Tax relief will be restricted to ‘films intended for theatrical release at the commercial cinema’. The proposed changes will also restrict tax relief to production expenditure which has been paid at the time the film is completed or is unconditionally payable within 4 months of the date the film is completed. This is aimed at removing deferments from the allowable production expenditure.
Films completed on or after 17 April 2002 which are not intended for theatrical release will not be eligible for relief nor will those completed on or before 1 January 2002 which have not been certified as British by the DCMS by 17 April 2002. These changes are with immediate effect. There will be no transitional period. This will have a severe impact on television projects currently in production and whose financing relies on a sale and leaseback being concluded.

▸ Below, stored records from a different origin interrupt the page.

Calculated properties

| Formula | Space group | Case | Method | Remark | Result | expt. |
|---|---|---|---|---|---|---|
| LaRhNiAl2 (100) surface | P4/nmm, #129 | thickness t = 8.5 Å | HSE06 | - | calculated band gap 0.00 eV | - |
| Hf4ZrCo5 (101) surface | P4/mmm, #123 | thickness t = 9.2 Å | PBEsol | - | density of states within about 0.2 eV of the Fermi level 0.927 states/eV per atom; spin polarisation near the Fermi level -8.25 %; largest spin moment on one atom 0.828 μB | - |
| Co8Au | I4/mmm, #139 | - | PBEsol | - | transverse speed of sound in a polycrystal 3.108 km/s; elastic Debye temperature 462.1 K | - |
| K2CaBr4 | C2/m, #12 | - | LDA | - | bulk modulus 20 GPa | - |
| marcasite-type nickel diselenide | Pnnm, #58 | - | PBEsol | - | volume 17.2 Å³ per atom | NiSe2 (Pa-3): volume = 17.65 Å³/atom (diffraction) |
| CsK2Br3 | P-3m1 | - | r2SCAN | - | lattice constant a 4.812 Å; lattice constant c 11.97 Å | - |
| Hf3TiTa4Cr4 | P2/m, #10 | - | r2SCAN | - | mean distance from Ti to its 12 nearest neighbours 2.796 Å; mean distance from Hf to its 12 nearest neighbours 2.845 Å | - |
| TiCoPtAl | R3m, #160 | - | HISS | - | calculated widest gap near the Fermi level 0.620 eV; calculated gap between filled and empty levels 0.620 eV; largest spin moment on one atom 1.866 μB | - |
| InSnI3 (110) surface | C2/m, #12 | thickness t = 12.9 Å | SOGGA | - | electron affinity 3.68 eV | - |
| Ag6Cu | R-3m, #166 | - | r2SCAN | - | density of states within about 0.2 eV of the Fermi level 0.259 states/eV per atom | - |
| Cs2Rb2AgAuP2 | C2, #5 | - | HSE06 | - | mean distance from Au to its 2 nearest neighbours 2.407 Å; mean distance from Ag to its 2 nearest neighbours 2.453 Å | - |
| Mg3BN3 | P63/m | (0001) surface, 8.9 Å film | WC | - | ionization potential 4.89 eV | - |
| Ca4BiTe2I | I4/mmm, #139 | - | PBEsol | - | bulk modulus 35 GPa | - |
| WTi2O6 | P-31m | (10-10) surface, 17.2 Å film | r2SCAN | - | work function 3.13 eV | - |
| FrOsF6 | R-3, #148 | neutral lithium interstitial, supercell of 24 atoms | PBEsol | - | net spin moment of the cell 8 μB; largest spin moment on one atom 1.468 μB | - |
| NaSc2BiO6 | R3 | - | r2SCAN | - | calculated widest gap near the Fermi level 2.549 eV; calculated gap between filled and empty levels 2.293 eV | - |
| Bi3Sb3Te8 | C2/m, #12 | - | MACE-MPA-0 (machine-learned potential) | - | bulk modulus 32 GPa | - |
| NbMo2Al8 | C2/m | (100) surface, 13.6 Å film | MVS | - | density of states within about 0.2 eV of the Fermi level 0.294 states/eV per atom | - |
| AgFeS2O8 | C2/m | - | HSE06 | not the ground state | calculated widest gap near the Fermi level 2.414 eV; calculated gap between filled and empty levels 2.414 eV; largest spin moment on one atom 4.215 μB | - |
| AuCu3-type YPd3 (111) surface | - | thickness t = 7.0 Å | r2SCAN | - | density of states within about 0.2 eV of the Fermi level 0.369 states/eV per atom | - |
| Na2NiVF7 | Imma | - | r2SCAN | not the ground state | calculated gap between filled and empty levels 0.866 eV | - |
| Sr2Au2Ge3 | P21/m, #11 | neutral germanium vacancy (3-fold site), vs. pure elements, 28 atoms/cell | PBEsol | - | defect formation energy 1.09 eV | - |
| RbKAuSb | Amm2, #38 | substitutional tin on the antimony site (10-fold site), on 1 of 8 sublattice sites | MACE-MPA-0 (machine-learned potential) | - | substitution energy 0.98 eV | - |
| ZnIn3AsSe4 | P1, #1 | substitutional hafnium on the indium site (site 2 of 3), on 1 of 12 sublattice sites | vdW-DF-cx | doubtful: it includes the strain energy of another functional's geometry | substitution energy -0.04 eV | - |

DD-RSH-CAM run on cuprite Cu2O, substitutional P impurity at the O site (remark: this charge state isn't settled) finished: distance from the P atom to its nearest neighbour, Cu (charge +1) = 2.11 Å, displacement of the P atom from the lattice site (charge +1) = 0.21 Å, distance from the P atom to its nearest neighbour, Cu (charge 0) = 2.13 Å, displacement of the P atom from the lattice site (charge 0) = 0.42 Å, distance from the P atom to its nearest neighbour, Cu (charge -1) = 2.14 Å, displacement of the P atom from the lattice site (charge -1) = 0.27 Å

The proposed changes remain subject to discussion between the Government and the industry in terms of implementation so there may yet be scope for some compromise. The UK producers’ body, PACT, is ‘investigating … what negotiations may be possible’ such as whether certain ‘high end’ dramas may still qualify and whether a period of grace might be available.
We can expect there to be a fair amount of lobbying by producers, PACT and others in respect of the proposed changes.